You may also have to keep plumbing up to date with safety regulations and inspection systems.
In addition to performing many plumbing tasks, your role will involve communication with commercial and residential clientele and record-keeping for preparing cost estimates and documenting your work. Customer service skills and a firm understanding of the engineering of plumbing systems are vital components of the job, as you will be required to communicate the necessary procedures for installing, repairing, or servicing a plumbing system to a customer assumed to be unfamiliar with technical terminology.
Skillsets or Requirements
As a plumber, the skills employers require may vary drastically based on the job assigned to you. These field-specific expectations may entail the following:
- The ability to drive company vehicles to work sites punctually.
- In-depth knowledge of plumbing systems’ structure and function.
- Technical problem-solving skills necessary to perform maintenance and repairs.
- An updated understanding of field regulations, building codes, safety regulations, and additional inspection criteria.
- The ability to read blueprints and diagrams.
- Familiarity with the materials used in plumbing systems, such as PVC, cast iron, and copper.
Additional soft skills are desirable for plumbers, and these may dramatically contribute to the efficacy of your performance:
- Time management skills
- Interpersonal skills for maintaining customer and coworker relationships.
- Attention to detail and the ability to multitask.
- An understanding of basic metric conversions and geometry.
Pros & Cons of the Job
A career in plumbing is always in high demand due to increases in construction and stricter regulations, as well as the existential need to replace and repair old plumbing systems with newer technology.

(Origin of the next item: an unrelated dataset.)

Simulation summary

Calculations on a K atom occupying a Sr lattice site in BaSrMgTaO6 [F-43m] (1 in 4) with r2SCAN meta-GGA yield a substitution energy of 4.7 eV.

Due to this need for constant upkeep, job security for plumbing careers is exceptionally high compared to other career fields.
Plumbing also offers remarkable flexibility in its employment opportunities, enabling plumbers to work for a plumbing company as an employee or work independently by opening their own business. In general, plumbing is a diverse career oriented in problem-solving and can be appealing due to the unpredictable nature of jobs and the opportunity to interact with customers gratifyingly.
Despite the benefits, a career in plumbing can be physically taxing and laborious. Even with safety precautions and workplace regulations, an occupational risk of getting injured is higher than in other professions.
Plumbers must manage waste and hazardous materials, which pose health risks and may be unpleasant. Plumbers may also be liable for mistakes on jobs and may have to compensate clients. Hours may also be unpredictable due to the demand for emergency repairs, with evening and weekend work being standard practice.
Is it a good career?
A career in plumbing offers a breadth of opportunities for individuals with varying interests. You can pursue a more entrepreneurial path, working for yourself and opening a business that may contract other employees.
You may also choose to work for a company, becoming a senior plumber tasked with jobs that require more technical skills and thus pay more. You may also have the opportunity to gain additional certifications in niche fields, such as in irrigation plumbing, which may offer more competitive salaries due to the advanced training required.
Demand for a career in plumbing is expected to increase by an average of 2% from 2021 to 2031, as per the Bureau of Labor Statistics–this is a below-average growth rate compared to the national average of 5% for all occupations. Despite this limited growth, nearly 50,000 positions for careers in plumbing and similar trades are expected to open annually over the decade, with additional openings projected due to the need to replace workers who exit the labor force, for example, due to retirement.